How do you feel about coffeehouses that features multiple roasters?

As a coffee consumer, I’m a big fan of it. From an operational perspective, I know from experience that it makes inventory management a little more challenging. But I think no one would think twice about a brewpub that has beer from multiple micro breweries. In principle, a coffee bar ought to be able to pull off the same thing. Operationally, getting dialed in with a small handful of coffees with even one roaster is a bit of work for a barista. Throwing in the curveball of dialing in multiple coffees, particularly when you’re dealing with single-origin espresso, while it can be fun for a barista, having too big an offering list can be stressful. While some consumers are drawn to variety and novelty, the vast majority wants something that’s simply good above all else. If you’re sacrificing quality for novelty’s sake, then that can be a problem. The person operating a multiple roaster coffee bar has to succeed on quality, has to have a really good sense for what good coffee is, because even the best roasters in our industry have some not-so-awesome things on their offering list.

What are the multi-roaster cafes that are doing a good job?

Barista in Portland. The newly opened Coffeebar here in L.A., they seem promiscuous with the number of roasters they’ve featured already in their first week, and I’ve had some nice shots there. Full disclosure, my wife is the manager there. I don’t think the multiple roaster phenomenon has really taken off yet. It’s definitely something that’s talked about in the industry. Most roasters want to build strong relationships with their accounts. The margins in coffee aren’t that great and you want to know there’s some reciprocal investment in the wholesale roaster-coffee retailer relationship. It makes salespeople who work on the roasting side nervous when clients may need a lot of hand holding to get it right, in the long term may not be loyal as customers. This is part of the maturation process in our industry, but everyone’s going to make this work, and in the end, it’s going to be great for consumers and that’s something everyone needs to be more focused on.

There seems to be a movement away from the Clover toward pourover coffee preparation. How do you feel about that?

I’m very pro pourover. The Clover had its time and place. It helped us establish the concept of brew by the cup and vertical pricing, and an offering list for brewed coffee, but it also overshadowed the coffee. People were focused on the price of the machine. People were more wowed by getting a Clover coffee than anything to do with the beans that were used to make it. With pourover, we’re demonstrating that this is a method that you can make coffee at home. You don’t need to spend $10,000 on a machine to get a good cup of coffee. That makes baristas a little uncomfortable, and I think many of my colleagues want to portray the pourover method as being so fussy that it takes a masters degree in physics and chemistry to pull off, but I think pourover represents a really good bridge between the best stuff that’s happening inside the coffee industry and the consumer being able to experience a great cup in their own home.

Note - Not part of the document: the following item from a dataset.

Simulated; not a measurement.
{"film": "amorphous In–Ga–Zn oxide (In:Ga:Zn = 2:1:3)", "defect": "an oxygen vacancy", "series": "Oxygen vacancies in amorphous In–Ga–Zn oxide (In:Ga:Zn = 2:1:3), from site to site", "method": "Plane-wave PAW DFT in our DFT code, at the one k-point (¼, ¼, ¼) and at the film's own fixed lattice. r²SCAN found the structures, with the middle of a smooth cutoff at 330 eV in the searches and then at 540 eV. HSE06, DD-PBE0 and HISS are single points at those structures, at 510 eV. DD-PBE0 has 1/ε∞ = 0.26 of exact exchange, by the film's calculated ε∞, and HISS is a double range-separated hybrid. An even number of electrons was relaxed without spin, and then tested for a lower magnetic state in r²SCAN, but in the hybrids only at saddles with a narrow gap. \"HSE06, relaxed\" is no single point, but has each structure converged again in HSE06. At each charge DFT relaxed starting structures about the site, and for a full shell that stayed there a learned potential proposed more. The lowest form at the site was taken, which needn't be the lowest in the cell. Where hops were searched, it then settled, step by step, into any lower minimum that it reaches, with its electrons kept, over less than 0.2 eV or before any hop, and values are for the settled form unless they say otherwise. A vacancy lies at that O site of the perfect film which is left over when all O are matched to those by the least movement, so it can move while trapped electrons stay on some of the same metals. An ionised one often settles at another site, and its main level then includes that move. Annealing, which wasn't done, would let an ionised one find lower sites and the glass close up further about it, and so raise its levels. A hop moves an O or H by over 1.5 Å to another site, or changes what an H is bonded to. It keeps any trapped electrons all the way, and in r²SCAN has a barrier back of at least 0.15 eV. Its barrier is r²SCAN's highest saddle over the start, with no zero-point energy or correction for images. Where it has several, another may be higher in a hybrid or with its zero-point energy, and so slower. Its end may fall further. A single hop may be undone, so these aren't the activation energies of diffusion. Climbing-image nudged elastic bands (NEBs) ran towards the likeliest neighbouring minima. A saddle was sought at each hump, and any that converged was relaxed down both sides, until saddles, or NEBs with no hump, joined the two ends. The lowest hops found are given, with each sort of end in turn. Rates are from harmonic transition-state theory with quantum modes, times Skodje and Truhlar's tunnelling factor for a parabolic barrier. A prefactor is the rate over exp(−barrier/kT), so it includes the zero-point energy, which the barrier leaves out. Every method's rate has r²SCAN's prefactor, in which any other mode within 15 cm⁻¹ of zero counts as 15. The modes are the whole cell's, at the lower cutoff. Structures and charges are r²SCAN's. In, Ga and Zn count as bonded to O within 2.65, 2.35 and 2.5 Å, and to H within 2.45, 2.2 and 2.25. A bond to O is broken or made if it passes that by 0.15 Å on both sides. Coordinates are in Å from the O, the vacant site, the H or the middle of two H.", "film's_making": "The film is modelled by 7 cubic, periodic and stoichiometric cells of 162 atoms, with no surface and no hydrogen of their own. A learned potential cooled each from a melt, at 10 K/ps from 1,900 to 700 K, at no pressure. 3 more of this film's cells were dropped for beginning to crystallise. r²SCAN relaxed the cells to zero pressure, though a cube keeps a shear stress of about 1 GPa, and aged them: it put a vacancy (neutral, and +2) or a proton at each O, or a hydride beside each metal atom, relaxed, undid that and relaxed again, and kept any form that was over 0.04 eV lower with no O–O or metal–metal bond. A wider search can still find lower ones. A sputtered or ALD film isn't made so, and its structure may differ.", "known_errors": "At 34 sites r²SCAN's search was repeated with twice the effort and another seed. Of their 50 lowest barriers, 37 stayed within 0.05 eV. The rest moved by a median of 24%, and three several-fold, mostly as the defect began in another form. At the full cutoff and with opposite finite differences, 12 hops' r²SCAN prefactors moved by 0.08 of a decade (root mean square; 20%), but the harmonic approximation itself wasn't tested. Converged again in cells eight times as large, in r²SCAN at the lower cutoff, 61 barriers moved by 0.10 eV (root mean square; 12% of their mean), and most where the defect rearranges the film widely. Nine more had saddles whose filled level lay over r²SCAN's conduction edge or within 0.3 eV of it, and at least four of those ionised. Even with their electrons kept at the defect, the nine fell by 25% on average (17% in HSE06 at those structures), and two by over 75%. At the same structures, 31 r²SCAN barriers differed in VASP by 0.05 eV (root mean square; 6%). Against the RPA at the same structures, 36 barriers of defects with H were on average 12% lower in r²SCAN, and 7 to 8% in HSE06 and DD-PBE0, while HISS's scattered by 12%. For 24 of bare vacancies, the root mean square difference was 5% in HSE06 and DD-PBE0, 10% in r²SCAN and 14% in HISS.", "lab_check": "We found no measured barrier or rate that is known to be this defect's, so these values are unchecked. Models of films' anneals and transistors' drift that were built on like calculations have missed their tests against measurements.", "cell": {"atoms": "In24 Ga12 Zn36 O90", "side_Å": 12.56, "film's_density_g/cm³": 6.06}, "site": "cell 1, site 112 (In2GaZn), an O that was chosen at random, apart from its cell's others", "charges": [{"charge": "+2", "start": {"vacant_O_site_in_the_perfect_film": {"its_metals_(and_how_many_O_each_has)": "Zn at 1.93 Å (3 O), Ga at 2.03 Å (5 O), In at 2.14 Å (5 O), In at 2.27 Å (6 O)", "Bader_charge_e": -1.29, "electron's_potential_energy_over_the_mean_at_O_eV": -0.45}}, "search": "10 relaxations at neighbouring places, 18 NEBs and 18 saddles", "hops": [{"hop": "the vacancy moves", "saddles_on_the_way": 2, "film's_change": {"furthest_move": "O by 2.21 Å", "move_over_0.5_Å": "6 O, 4 Zn and 2 In", "bonds_broken": "3 In–O and 4 Zn–O", "bonds_made": "2 In–O and 3 Zn–O"}, "saddle": {"its_unstable_mode_moves_most": "O", "moving_O's_metals": "Ga at 1.80 Å (4 O), In at 2.00 Å (6 O)", "atoms_within_3.5_Å_of_the_moving_O_xyz": "O 0.00 0.00 0.00; Ga 0.47 0.18 1.73; In 0.33 0.81 -1.79; O 2.01 -0.83 1.61; In 1.79 -2.04 -0.25; O 0.62 -1.72 -2.05; O -1.73 -0.26 -2.26; Ga -1.22 -1.99 -1.80; O -0.99 -0.14 2.81; O -1.72 -2.67 -0.16; O 1.00 1.70 2.56; Zn -2.52 0.73 2.10; O 1.22 2.87 -1.44", "imaginary_wavenumber_cm⁻¹": 109}, "end": {"metals_about_the_emptied_site": "GaZn2"}, "end_over_the_start_eV": {"r²SCAN": 0.06, "HSE06": -0.02, "DD-PBE0": -0.03, "HISS": -0.13, "HSE06, relaxed": -0.01}, "barrier_eV": {"r²SCAN": 0.33, "HSE06": 0.31, "DD-PBE0": 0.3, "HISS": 0.2, "HSE06, relaxed": 0.31}, "barrier's_range_across_methods": {"eV": 0.14, "percent_of_their_mean": 47}, "repeats": [{"method": "Exact exchange with RPA correlation in our DFT code, on r²SCAN's orbitals, with a screening cutoff of 200 eV and at the same k-point and structures. The program warns of so coarse a mesh, but in one InGaZnO₄ cell a 2×2×2 one moved a level and two barriers by under 0.01 eV (about 1% of a barrier).", "barrier_eV": 0.34}], "zero-point_change_eV": 0.04, "rates": {"100 °C": {"prefactor_THz": 0.38, "log10_of_the_rate_per_second": {"r²SCAN": 7.1, "HSE06": 7.4, "DD-PBE0": 7.6, "HISS": 8.9, "HSE06, relaxed": 7.3}, "range_in_decades": 1.8}, "250 °C": {"prefactor_THz": 0.47, "log10_of_the_rate_per_second": {"r²SCAN": 8.5, "HSE06": 8.7, "DD-PBE0": 8.8, "HISS": 9.8, "HSE06, relaxed": 8.6}, "range_in_decades": 1.3}, "400 °C": {"prefactor_THz": 0.52, "log10_of_the_rate_per_second": {"r²SCAN": 9.2, "HSE06": 9.4, "DD-PBE0": 9.5, "HISS": 10.2, "HSE06, relaxed": 9.4}, "range_in_decades": 1.0}}}, {"hop": "the vacancy moves", "saddles_on_the_way": 3, "film's_change": {"furthest_move": "O by 1.59 Å", "move_over_0.5_Å": "6 O and 2 Zn", "bonds_broken": "2 In–O and 4 Zn–O", "bonds_made": "4 In–O and 5 Zn–O"}, "saddle": {"its_unstable_mode_moves_most": "O", "moving_O's_metals": "Ga at 1.78 Å (4 O), In at 2.04 Å (6 O)", "atoms_within_3.5_Å_of_the_moving_O_xyz": "O 0.00 0.00 0.00; Ga -1.10 1.09 0.88; In 0.34 -1.49 -1.36; O 0.08 2.17 1.75; Zn 1.02 -1.11 2.35; Zn 2.00 1.54 1.63; O 1.71 -2.51 -0.12; O -2.02 2.38 -0.16; In -1.25 1.85 -2.33; O -0.84 -3.13 -0.34; O 2.38 -0.34 -2.28; O -2.50 0.74 2.05; O 2.75 -0.37 1.88; O -0.90 -1.17 -3.04", "imaginary_wavenumber_cm⁻¹": 151}, "end": {"metals_about_the_emptied_site": "InGaZn2"}, "end_over_the_start_eV": {"r²SCAN": -0.44, "HSE06": -0.51, "DD-PBE0": -0.51, "HISS": -0.57, "HSE06, relaxed": -0.52}, "barrier_eV": {"r²SCAN": 0.41, "HSE06": 0.39, "DD-PBE0": 0.39, "HISS": 0.43, "HSE06, relaxed": 0.39}, "barrier's_range_across_methods": {"eV": 0.05, "percent_of_their_mean": 11}, "zero-point_change_eV": -0.03, "rates": {"100 °C": {"prefactor_THz": 18.0, "log10_of_the_rate_per_second": {"r²SCAN": 7.7, "HSE06": 8.0, "DD-PBE0": 8.0, "HISS": 7.4, "HSE06, relaxed": 7.9}, "range_in_decades": 0.6}, "250 °C": {"prefactor_THz": 16.0, "log10_of_the_rate_per_second": {"r²SCAN": 9.3, "HSE06": 9.5, "DD-PBE0": 9.4, "HISS": 9.1, "HSE06, relaxed": 9.4}, "range_in_decades": 0.4}, "400 °C": {"prefactor_THz": 16.0, "log10_of_the_rate_per_second": {"r²SCAN": 10.2, "HSE06": 10.3, "DD-PBE0": 10.3, "HISS": 10.0, "HSE06, relaxed": 10.3}, "range_in_decades": 0.3}}}, {"hop": "the vacancy moves", "saddles_on_the_way": 7, "film's_change": {"furthest_move": "O by 3.12 Å", "move_over_0.5_Å": "10 O, 6 Zn and 3 In", "bonds_broken": "5 In–O, 1 Ga–O and 10 Zn–O", "bonds_made": "5 In–O, 3 Ga–O and 8 Zn–O"}, "saddle": {"its_unstable_mode_moves_most": "O", "moving_O's_metals": "Zn at 1.86 Å (4 O), In at 2.03 Å (5 O)", "atoms_within_3.5_Å_of_the_moving_O_xyz": "O 0.00 0.00 0.00; Zn 1.73 -0.62 0.28; In -1.28 -0.79 -1.37; Ga -1.37 -0.73 2.30; Zn 1.70 1.69 -1.64; O -2.45 0.59 1.60; O 0.34 -1.47 -2.70; O 0.05 0.03 3.11; O 2.18 -2.28 -0.68; O 2.85 0.26 -1.73; Ga 2.11 -1.34 -2.29; O -0.91 -2.53 2.07; O 3.01 -0.08 1.58; Zn -1.54 2.12 2.32", "imaginary_wavenumber_cm⁻¹": 146}, "end": {"metals_about_the_emptied_site": "In2GaZn"}, "end_over_the_start_eV": {"r²SCAN": 0.0, "HSE06": -0.21, "DD-PBE0": -0.23, "HISS": -0.37, "HSE06, relaxed": -0.2}, "barrier_eV": {"r²SCAN": 0.55, "HSE06": 0.32, "DD-PBE0": 0.32, "HISS": 0.25, "HSE06, relaxed": 0.33}, "barrier's_range_across_methods": {"eV": 0.3, "percent_of_their_mean": 85}, "zero-point_change_eV": 0.02, "rates": {"100 °C": {"prefactor_THz": 0.61, "log10_of_the_rate_per_second": {"r²SCAN": 4.4, "HSE06": 7.5, "DD-PBE0": 7.5, "HISS": 8.5, "HSE06, relaxed": 7.3}, "range_in_decades": 4.1}, "250 °C": {"prefactor_THz": 0.67, "log10_of_the_rate_per_second": {"r²SCAN": 6.6, "HSE06": 8.8, "DD-PBE0": 8.8, "HISS": 9.5, "HSE06, relaxed": 8.6}, "range_in_decades": 2.9}, "400 °C": {"prefactor_THz": 0.71, "log10_of_the_rate_per_second": {"r²SCAN": 7.7, "HSE06": 9.5, "DD-PBE0": 9.5, "HISS": 10.0, "HSE06, relaxed": 9.4}, "range_in_decades": 2.3}}}]}, {"charge": "0", "start": {"vacant_O_site_in_the_perfect_film": {"its_metals_(and_how_many_O_each_has)": "Zn at 1.93 Å (3 O), Ga at 2.03 Å (5 O), In at 2.14 Å (5 O), In at 2.27 Å (6 O)", "Bader_charge_e": -1.29, "electron's_potential_energy_over_the_mean_at_O_eV": -0.45}, "trapped_electrons": {"of_the_highest_filled_level": "In with 3 O has 30% (and gains 0.89 e)"}}, "search": "11 relaxations at neighbouring places, 21 NEBs and 23 saddles", "ionising": "It can give electrons to the conduction band. In r²SCAN the lowest such way found has its top 0.33 eV over the start. That is only an upper bound, and has no rate, since the band lies well over its true edge at this k-point. That way is lower than any hop that was found at this charge, so in r²SCAN it would probably ionise first.", "hops": [{"hop": "the vacancy moves", "saddles_on_the_way": 2, "film's_change": {"furthest_move": "O by 2.86 Å", "move_over_0.5_Å": "3 O and 2 Zn", "bonds_broken": "3 In–O, 1 Ga–O and 3 Zn–O", "bonds_made": "3 In–O, 2 Ga–O and 2 Zn–O"}, "saddle": {"its_unstable_mode_moves_most": "O", "moving_O's_metals": "Zn at 1.98 Å (4 O), In at 2.18 Å (6 O), Ga at 2.28 Å (4 O), In at 2.33 Å (6 O)", "atoms_within_3.5_Å_of_the_moving_O_xyz": "O 0.00 0.00 0.00; Zn 1.82 0.67 0.37; In -0.88 -1.92 0.55; Ga 1.05 0.24 -2.02; In -1.93 1.03 -0.82; O -0.61 0.82 -2.49; O -1.97 -1.55 -1.27; O 1.98 1.76 -1.40; O -1.67 -1.14 2.44; Zn 0.59 3.01 -1.29; O -1.24 3.10 -0.62; O 2.34 1.46 2.00; O 0.65 -2.92 1.62", "imaginary_wavenumber_cm⁻¹": 159}, "end": {"trapped_electrons": {"in_a_bond_whose_level_lies_under_r²SCAN's_highest_valence_state": "In with 4 O (and gains 0.47 e), Ga with 3 O (and gains 0.49 e)", "closest_of_those_metals": "In–Ga at 2.78 Å, against 3.32 in the perfect film"}, "metals_about_the_emptied_site": "InGaZn"}, "end_over_the_start_eV": {"r²SCAN": -0.04, "HSE06": 0.01, "DD-PBE0": 0.01, "HISS": 0.04, "HSE06, relaxed": 0.01}, "barrier_eV": {"r²SCAN": 1.17, "HSE06": 1.34, "DD-PBE0": 1.41, "HISS": 1.71, "HSE06, relaxed": 1.31}, "barrier's_range_across_methods": {"eV": 0.55, "percent_of_their_mean": 39}, "zero-point_change_eV": -0.08, "rates": {"100 °C": {"prefactor_THz": 200.0, "log10_of_the_rate_per_second": {"DD-PBE0": -4.7}}, "250 °C": {"prefactor_THz": 150.0, "log10_of_the_rate_per_second": {"DD-PBE0": 0.6}}, "400 °C": {"prefactor_THz": 140.0, "log10_of_the_rate_per_second": {"DD-PBE0": 3.6}}}, "notes": ["At the saddle, in r²SCAN, HSE06, HISS and relaxed HSE06, the highest filled level lies over the conduction edge or within 0.3 eV of it, so in a larger cell the band may take its electrons."]}]}], "note_on_the_runs": "A run of rough relaxations has up to four, with the time of all and the steps of the longest.", "run_times": ["rough r²SCAN relaxations of a search, in our DFT code, 6 runs (161 atoms): 99 to 414 s each on 8 vCPUs (AMD EPYC).", "rough r²SCAN bands, with their saddles and descents, in our DFT code, 39 runs (161 atoms): 98 to 1,368 s each on 8 vCPUs (AMD EPYC, Intel Xeon).", "r²SCAN saddle search and single point, in our DFT code, 5 runs (161 atoms): 162 to 286 s each on 8 vCPUs (AMD EPYC, Intel Xeon).", "single points in HSE06, DD-PBE0, HISS, with the search for lower states, in our DFT code, 8 runs (161 atoms): 38 to 109 s each on one H100.", "HSE06 saddle search and single point, in our DFT code, 4 runs (161 atoms): 27 to 37 s each on one H100.", "r²SCAN relaxation and single point, in our DFT code, 4 runs (161 atoms): 143 to 495 s each on 8 vCPUs (AMD EPYC, Intel Xeon).", "HSE06 relaxation and single point, in our DFT code, 4 runs (161 atoms): 23 to 26 s each on one H100.", "the whole cell's rough r²SCAN force constants, by finite differences, in our DFT code, 4 runs (161 atoms): 175 to 190 s each on one H100.", "the whole cell's rough r²SCAN force constants, by finite differences, in our DFT code, 2 runs (161 atoms): 14,433 to 20,695 s each on 4 vCPUs (AMD EPYC, Intel Xeon).", "single point with r²SCAN, then the RPA, in our DFT code, 3 runs (161 atoms): 81 to 90 s each on one H100."]}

What’s your preferred brewing method when you’re at home?

Lately it’s been the Hario V60. Especially when I’m on the road. I’ve been an Eva Solo fan for years. It delivers a great cup. I can scale it to however much coffee I want to brew, but the V60 lets me be a little fussier. But it also delivers consistently good results when I’m not in the mood to be fussy. And it’s important not to be fussy about coffee brewing all the time.


Joshua Lurie

Joshua Lurie founded FoodGPS in 2005. Read about him here.

Blog Comments

Thanks to this impressive article.

Wait, so what exactly is his job? How does he make money?

A lot of good points and insights into the specialty coffee business, I enjoyed reading this interview!

However, I’d say there was a nascent quality focused coffee / espresso culture in LA before Intelli opened in Silverlake (some better than others, but Urth, Caffe Luxxe, Groundwork at the time was doing good things, there were some small roasters like Coffee Roaster in Studio City, etc). It just exploded after the buzz generated by the one-two punch of Intelli and then Lamill opening shops. Which is a good thing, but I think it’s a shame some earlier places aren’t mentioned often.


One of the most important factors in the coffee business, or any business, is being able to sustain it. You’re absolutely right that the L.A. coffee scene didn’t start from scratch in 2007/08, but companies like Intelligentsia have been able to take the conversation to the mainstream media and generate buzz about coffee in new ways. Companies like Caffe Luxxe remain relevant, and could certainly up their game once they start roasting their own beans. Urth is more of a scene than it is a coffeehouse, and Groundwork has faded. Other people have told me that Coffee Roaster was at the vanguard for years. Thanks for mentioning them.